While some internal reticence to the unconventional policy was still evident, the consensus view at the Fed sees the economy as weak enough to warrant further support, most likely through increased purchases of Treasury debt.
The U.S. economy is expected to have grown just 1.9 percent in the third quarter, a level considered too low to bring down unemployment. The debt purchases would help lower long-term interest rates in the hope of boosting demand.
Atlanta Fed President Dennis Lockhart's willingness to cite a specific dollar figure for purchases, one largely in tandem with market expectations, was seen as another hint that planning is actively underway.
"If we're going to pursue another round of quantitative easing, it has to be a large enough number to make a difference," Lockhart said in an interview on CNBC television.
"As a monthly number ($100 billion) is fairly consistent with what we did before, and so I think it would certainly be in the range of numbers one might consider ... but if you were talking about $100 billion as simply the overall program, I think that's too small," he said.
Two especially dovish speeches, from the Chicago Fed's Charles Evans and New York Fed chief William Dudley, suggested some officials would like to consider explicitly raising the Fed's inflation target for a time, a controversial proposal.
Dudley said both inflation and employment are likely to remain below levels that are consistent with the Fed's mandate.
"Viewed through the lens of the Federal Reserve's dual mandate -- the pursuit of the highest level of employment consistent with price stability, the current situation is wholly unsatisfactory," Dudley said, repeating an argument he made earlier this month.
The reassurances about forthcoming stimulus were not enough to soothe U.S. stocks, which were down sharply on the day after an interest rate hike in China sparked concerns about the outlook for global growth.

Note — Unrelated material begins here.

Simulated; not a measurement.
{"formula": "Ba2MnWO6", "space_group": "Fm-3m", "property": "altermagnetism and spin splitting", "method": {"name": "r²SCAN+U (U = 1.7 eV on Mn and 3 eV on W)", "program": "dft", "known_error": "Its classing of a given order agreed with a second analysis for all 137 antiferromagnets in our tests, so it is as sure as the calculated order and structure."}, "notes": ["In the calculated order, spins are opposed in half of the Mn–Mn pairs at 5.81 Å and in all at 8.22 Å. The real crystal's pattern can be another.", "The values leave out spin–orbit coupling.", "The remaining notes are on the crystal's structure and ground state.", "In our tests on oxides of divalent Mn or Ni, the gap in r²SCAN with a U was mostly too narrow, by up to 1.8 eV.", "r²SCAN+U can choose the wrong magnetic order, or give one to a crystal that really has none."], "values": {"is_altermagnet": false, "largest_spin_moment_within_a_sphere_μB": 4.24}, "measured": ["Measured: ordered moment 4.5 μB (for Mn, give or take 0.1, at 2 K, by neutron diffraction, on a powder).", "Measured: ordered moment 4.5 μB (cubic double perovskite, for Mn, 2 K, neutron powder diffraction)."], "structure": {"cell": {"a": 8.222}, "sites": [["Ba", "8c", 0.25, 0.25, 0.25], ["Mn", "4a", 0, 0, 0], ["W", "4b", 0.5, 0.5, 0.5], ["O", "24e", 0.2656, 0, 0]], "relaxed_in": "r²SCAN+U (U = 1.7 eV on Mn and 3 eV on W)", "starting_structure": "a calculated one from the Materials Project"}, "ground_state": {"method": "r²SCAN+U", "program": "dft", "energy_above_hull_meV_per_atom": 0, "magnetic_order": "antiferromagnetic"}, "notes_on_the_results": {"notes": ["It isn't an altermagnet, since a translation takes one spin's atoms to the other's, which makes the two spins' bands the same at every k-point. None of the orders that were searched is one."]}}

The view that further stimulus was needed appeared to hold sway at the central bank, but was not unanimously held. Dallas Fed President Richard Fisher said that while the economy is barely growing fast enough to create new jobs, the case for further monetary easing has not been made conclusively.
"The efficacy of further accommodation using nonconventional policies is not all that clear," he said in comments prepared for delivery to the New York Association for Business Economics.
His counterpart at the Minneapolis Fed, Narayana Kocherlakota, also appeared skeptical about how much stimulus further bond purchases or quantitative easing could provide.
"My own guess is that further uses of QE would have a more muted effect on Treasury term premia," because markets are functioning much better now than in early 2009, said Kocherlakota, who will rotate into a voting seat on the Fed's policy-making committee next year.
On the other end of the spectrum, the Chicago Fed's Evans not only backed more easing but repeated his call for a price-level target, a bolder move than inflation targeting, saying that there was little chance the U.S. unemployment rate, now at 9.6 percent, would fall below 8 percent by 2012.
Dudley is a permanent voter on the Fed's policy-setting panel, while Evans moves into a voting slot next year. Lockhart won't have a vote on monetary policy until 2012.
The prospect of further Fed easing, which helped push the dollar to a 10-month low, has drawn the ire of emerging market economies contending with a flood of capital as investors chase higher yields. The dollar surged on Tuesday after the surprise Chinese central bank interest rate increase.